> **DIRECTIONS**
• a. Please list all the questions that the pilgrimage text below says contributors will ponder.
• b. Use the pilgrimage text to answer the following.
(i) Who is curating the month's blog series?
(ii) At which church did Ben Kane earn the title "That Person"?
(iii) What school did Kane attend in second grade?

==== SOURCE EXTRACT ====

Each month, we post a series of blogs around a common topic. This month, Rev. Greg Klimovitz is curating a series featuring those who made their pilgrimage to the Holy Land with NEXT Church from May 19-27, 2019. So much of the biblical story, especially the narratives that surround the work and witness of Jesus, occurred en route somewhere and in a context of political occupation, social, ethnic, and economic divisions, and conflict with religious and political powers that be. This month, contributors will contemplate “pilgrimage is…” as they ponder: where did you sense “God with us?” Where was “God with Us” more difficult to claim? How did you imagine leaning into “God with Us” as you returned home? We invite you to join the conversation on Facebook and Twitter, even as you make your own pilgrimages this summer and beyond. After all, life is pilgrimage.

by Ben Kane

Every group has one. They are best described by their actions: the last person on the bus, the one who lingers at each site, the person the leaders must monitor and make sure they get back on the bus. “That Person” best describes this person. I was “That Person” on the NEXT Church Holy Land pilgrimage.

It started before I left Tarboro, when I decided to take a nice camera to capture the trip. Good pictures require time and effort so during the pilgrimage I developed a particular route to get the best pictures. Quickly move to an outside wall, take a wide, circuitous route to scan the entire church and determine where to visit. We only had so much time in each church, requiring us to make decisions. Being in the Holy Land, though, made deciding what to visit immensely more complicated, resulting in my lingering longer at each site. This tactic led me to achieve my title of “That Person” at the Church of All Nations.

Church of All Nations (Ben Kane)

Once inside the church, I found the outside wall when a Catholic Mass in the chancel drew my attention. Everything else went quiet; every other sight ceased to exist. The priest and worshippers lifted their thumbs, touched their foreheads, then their lips, and then their hearts — their movements synced, seemingly guided by a common string. Witnessing this collective movement whisked me back to second grade at St. Bernard’s Academy. There I sat on the side, in the Protestant section of the school’s cathedral while the Catholic students stood in the center aisle practicing the liturgy to receive their First Communion the following Sunday. They would feel God’s presence in the Eucharist and the priest invited them to touch their forehead, lips, and heart. God is always with us, he told us, and we are called to acknowledge God’s presence. I have never been Catholic, but I have borrowed this simple prayer ever since; rarely do you see others praying it, though.

==== GIVEN RECORDS ====

DFT results

At the LDA+SOC level, the (001) surface plane of orthorhombic neptunium (5.9 Å film) shows a density of states within about 0.2 eV of the Fermi level of 3.489 states/eV per atom.
According to r2SCAN, a slab cut parallel to the (101) plane of Cu$_{3}$YSr$_{2}$O$_{6}$ (about 11 Å thick (on the ordered crystal's own axes), with Ag for the outermost Cu) (remark: doubtful) has a density of states within about 0.2 eV of the Fermi level of 0.297 states/eV per atom.
According to HSE06, the (100) surface plane of CoTiGe$_{2}$ in P4/nmm (9.2 Å film) has a density of states within about 0.2 eV of the Fermi level of 0.363 states/eV per atom.
At the r2SCAN level, the (11$\bar{2}$0) surface plane of Al$_{3}$CuCo in R3m (6.8 Å film) shows a density of states within about 0.2 eV of the Fermi level of 0.438 states/eV per atom, a spin polarisation near the Fermi level of 1.92 % and a largest spin moment on one atom of 1.895 μB.
According to PBEsol, the (110) surface plane of Ru$_{2}$WSi in P4/mmm (6.0 Å film) has a density of states within about 0.2 eV of the Fermi level of 0.746 states/eV per atom.
According to PBEsol, the (001) surface plane of W$_{6}$Ta in I4/mmm (11.1 Å film) has a density of states within about 0.2 eV of the Fermi level of 1.005 states/eV per atom.
At the PBEsol level, the (001) surface plane of CoHfGe in Pnma (14.2 Å film) shows a density of states within about 0.2 eV of the Fermi level of 0.863 states/eV per atom.
According to r2SCAN, NiIrSi in F$\bar{4}$3m has a density of states within about 0.2 eV of the Fermi level of 0.394 states/eV per atom and a mean Fermi velocity of 7.407 10⁵ m/s.
According to MGGAC, a (001) film of NiSi (about 8 Å thick, with Pt for the outermost Ni) has a density of states within about 0.2 eV of the Fermi level of 0.351 states/eV per atom.
At the optB88-vdW level, the (0001) surface plane of Ni$_{7}$Fe$_{2}$ in P$\bar{3}$1m (12.0 Å film) shows a density of states within about 0.2 eV of the Fermi level of 1.069 states/eV per atom, a spin polarisation near the Fermi level of -70.72 % and a largest spin moment on one atom of 2.627 μB.
According to PBEsol, the (001) surface of Rh2AsSb in P21/c (14.4 Å film) has a density of states within about 0.2 eV of the Fermi level of 0.575 states/eV per atom.
According to BEEF-vdW, the (10$\bar{1}$0) surface plane of Cu$_{6}$La$_{2}$Sr in P6/mmm (19.1 Å film) has a density of states within about 0.2 eV of the Fermi level of 0.742 states/eV per atom.
According to r2SCAN, the (110) surface plane of TaZr$_{3}$Si$_{2}$ in Fmm2 (11.3 Å film) has a density of states within about 0.2 eV of the Fermi level of 0.672 states/eV per atom.
According to PBEsol, a slab cut parallel to the (001) plane of Sc$_{2}$Ti$_{2}$CBi$_{2}$ (about 15 Å thick (on the ordered crystal's own axes), with La for the outermost Sc) has a density of states within about 0.2 eV of the Fermi level of 0.740 states/eV per atom.
At the r2SCAN level, the (10-10) surface of CaLa2Te3 in P-3m1 (3.9 Å film) shows a density of states within about 0.2 eV of the Fermi level of 1.113 states/eV per atom.
According to MS-PBEl, the (10$\bar{1}$1) surface plane of Co$_{6}$Nb$_{6}$Ta in R$\bar{3}$m (4.2 Å film) has a density of states within about 0.2 eV of the Fermi level of 1.014 states/eV per atom, a spin polarisation near the Fermi level of -6.12 % and a largest spin moment on one atom of 1.028 μB.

====

> **SOLUTIONS TO THE TASKS**
• a.
- Where did you sense “God with us?”
- Where was “God with Us” more difficult to claim?
- How did you imagine leaning into “God with Us” as you returned home?

• b.
(i) Rev. Greg Klimovitz
(ii) The Church of All Nations
(iii) St. Bernard’s Academy